Task prompt
According to the message about the coretemp patch, what replaced the spinlock for list locking in v2?

Supplied passage
===

Re: [PATCH, v4] hwmon: coretemp: use list instead of fixed size array for temp data

[Date Prev][Date Next][Thread Prev][Thread Next][Date Index][Thread Index]

 



On Tue, 2012-05-08 at 06:49 -0400, Kirill A. Shutemov wrote:
> From: "Kirill A. Shutemov" <kirill.shutemov@xxxxxxxxxxxxxxx>
> 
> Let's rework code to allow arbitrary number of cores on a CPU, not
> limited by hardcoded array size.
> 
> Signed-off-by: Kirill A. Shutemov <kirill.shutemov@xxxxxxxxxxxxxxx>
> ---
>  v4:
>    - address issues pointed by Guenter Roeck;
>  v3:
>    - drop redundant refcounting and checks;
>  v2:
>    - fix NULL pointer dereference. Thanks to R, Durgadoss;
>    - use mutex instead of spinlock for list locking.
> ---

Hi Kirill,

unfortunately now we have another race condition :(. See below ...

>  drivers/hwmon/coretemp.c |  119 ++++++++++++++++++++++++++++++----------------
>  1 files changed, 78 insertions(+), 41 deletions(-)
> 
> diff --git a/drivers/hwmon/coretemp.c b/drivers/hwmon/coretemp.c
> index b9d5123..602bdc8 100644
> --- a/drivers/hwmon/coretemp.c
> +++ b/drivers/hwmon/coretemp.c
> @@ -36,6 +36,7 @@
>  #include <linux/cpu.h>
>  #include <linux/pci.h>
>  #include <linux/smp.h>
> +#include <linux/list.h>
>  #include <linux/moduleparam.h>
>  #include <asm/msr.h>
>  #include <asm/processor.h>
> @@ -52,11 +53,9 @@ module_param_named(tjmax, force_tjmax, int, 0444);
>  MODULE_PARM_DESC(tjmax, "TjMax value in degrees Celsius");
>  
>  #define BASE_SYSFS_ATTR_NO	2	/* Sysfs Base attr no for coretemp */
> -#define NUM_REAL_CORES		32	/* Number of Real cores per cpu */
>  #define CORETEMP_NAME_LENGTH	17	/* String Length of attrs */
>  #define MAX_CORE_ATTRS		4	/* Maximum no of basic attrs */
>  #define TOTAL_ATTRS		(MAX_CORE_ATTRS + 1)

===

Material shown
First-principles data

Q: What does DFT-r2SCAN give for orthorhombic NiSbF(010) surface (space group #59) (NiSbF termination above NiSbF)?
A: The work function φ is 5.0 eV.

Q: What does DFT-r2SCAN give for the (100) surface of Mg2Rh5GeB2 (space group P4/mbm) (ending in Mg over Rh)?
A: The work function φ is 4.2 eV.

[r2SCAN] Zn₂P₂O₇ (zinc pyrophosphate) (P1̄, no. 2): formation enthalpy = -2.18 eV atom⁻¹ [experiment: Zn2P2O7 (C2/c): formation enthalpy -600 kcal/mol (single crystal, 298.15 K)]
[r2SCAN+U] FeCa₂O₄ (Cmce, no. 64): formation enthalpy = -2.53 eV atom⁻¹
[r2SCAN+rVV10] RbI2 (I4/mmm): formation enthalpy = -1.14 eV atom⁻¹
[r2SCAN] AgYF₄ (I4₁/amd, no. 141): formation enthalpy = -3.34 eV atom⁻¹
[r2SCAN+rVV10] GaY₈Ge₃Te₄ (R3̄m, no. 166): formation enthalpy = -1.34 eV atom⁻¹
[r2SCAN] CoCrBaP₂ (I4̄m2, no. 119): formation enthalpy = -0.86 eV atom⁻¹
[r2SCAN+rVV10] C₅H₅NS (P2₁/c, no. 14): formation enthalpy = -0.02 eV atom⁻¹
[r2SCAN] Sr3Zn2Ge4 (C2/m): formation enthalpy = -0.62 eV atom⁻¹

Computed values

## ZnMgSi2O6 (space group I222)
LDA results
remark: doubtful: it includes the strain energy of another functional's geometry
energy of mixing from ZnSiO3 and MgSiO3 in the Ibam structure: -3.596 meV/atom

## Mg3ZnSi4O12 (space group C2)
HSE12s results
remark: doubtful: it includes the strain energy of another functional's geometry
energy of mixing from ZnSiO3 and MgSiO3 in the Ibam structure: -1.670 meV/atom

Q: What does r2SCAN+rVV10 give for NaRb2AsCl6 (Fm-3m)?
A: The net spin moment is 0.00 Bohr magnetons per atom.

Task: estimate the r²SCAN result for Cu8Ni4Fe3AlS16 (I-42m).
Answer: net spin moment 0.00 Bohr magnetons per atom

Q: What does r²SCAN give for Cu8As15TeO48 (C2) (remark: the magnetic order is undecided)?
A: The net spin moment is 0.10 Bohr magnetons per atom.

Q: What does r²SCAN give for Ta2MnCu3Rb6Se4S8 (Fddd) (remark: the magnetic order is undecided)?
A: The net spin moment is 0.00 Bohr magnetons per atom.

Task: estimate the r²SCAN result for ordered In0.5Ga0.5As (P-42c).
Answer: net spin moment 0.00 Bohr magnetons per atom

Q: What does r2SCANh give for Ga15CuY16O48 (P-1) (remark: the magnetic order is undecided)?
A: The net spin moment is 0.03 Bohr magnetons per atom.

Q: What does r²SCAN give for Cu3Cd2Ga (P4132)?
A: The net spin moment is 0.00 Bohr magnetons per atom.

Q: What does r2SCANh give for Al2RuCa (Cmcm)?
A: The net spin moment is 0.00 Bohr magnetons per atom.

Q: What does r²SCAN give for VTa3O (Cm)?
A: The net spin moment is 0.00 Bohr magnetons per atom.

Task: estimate the r²SCAN result for AlReW4Si4 (P4/nmm).
Answer: net spin moment 0.00 Bohr magnetons per atom

Q: What does r²SCAN give for Nb (Pmma)?
A: The net spin moment is 0.00 Bohr magnetons per atom.

Task: estimate the optB86b-vdW result for GeTe (P-31c).
Answer: net spin moment 0.00 Bohr magnetons per atom

Q: What does r²SCAN give for CaRb2O2 (Pbcn)?
A: The net spin moment is 0.00 Bohr magnetons per atom.

Q: What does r2SCAN+rVV10 give for BaGe (I4_1/amd)?
A: The net spin moment is 0.00 Bohr magnetons per atom.

Q: What does r2SCAN+rVV10 give for TaNF2 (P-6m2)?
A: The net spin moment is 0.00 Bohr magnetons per atom.

Q: What does r²SCAN give for spinel MoNa2O4?
A: The net spin moment is 0.00 Bohr magnetons per atom.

Computed values

Al4N3P (Pm, No. 6), antimony at the phosphorus position, 1 in every 4 substituted
functional: HSE06
calculated widest gap near the Fermi level: 0.935 eV
calculated gap between filled and empty levels: 0.604 eV

CuAu-type copper indium disulfide, bismuth at the sulfur position, 1 in every 16 substituted
functional: MS0
net spin moment of the cell: 0.901 μB
largest spin moment on one atom: 0.171 μB

Sn5S2Se8 (C2/m), sheet, 2 layers
functional: r2SCAN+D3(BJ)
hole mass (harmonic mean over directions): 0.364 m_e

fergusonite yttrium orthotantalate (C2/c, No. 15), tin at the yttrium position, 1 in every 4 substituted
functional: mBJ
calculated widest gap near the Fermi level: 2.565 eV
calculated gap between filled and empty levels: 0.462 eV
experimental value: undoped YTaO4 (C2/c): band gap = 5.0 eV (transmittance)

ordered HgAl1.5Ga0.5Se2 (Cm, No. 8)
functional: r2SCAN
mean electronic relative permittivity: 6.227
long-wavelength refractive index (mean over directions): 2.495

Co2FeZr (C2/m, No. 12), neutral vacant zirconium site (20-fold site), 36 atoms per supercell, pure elements as reference
functional: PBEsol
remark: doubtful: it relaxed to a cell whose proportions differ from the given one's by over 8%
formation energy: 4.30 eV

h-Al2Ti, platinum at the aluminum position (site 1 of 3), 1 in every 24 substituted
functional: optPBE-vdW
remark: doubtful: it includes the strain energy of another functional's geometry
substitution energy: -1.35 eV

AgGa2LiS4 (I-42m, No. 121), germanium at the gallium position, 1 in every 8 substituted
functional: HSE06
remark: doubtful
net spin moment of the cell: 0.500 μB
largest spin moment on one atom: 0.108 μB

Computed values

1. monoclinic Ra2CuTeO6 (space group C2/m): r2SCAN+U calculated smallest direct gap 1.89 eV, calculated electronic band gap Eg with SOC included 1.83 eV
Computed values

trigonal In2AlN3 [P3m1]
functional: DFT-LDA
calculated energy gap: 0.4 eV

===

Your response
A mutex.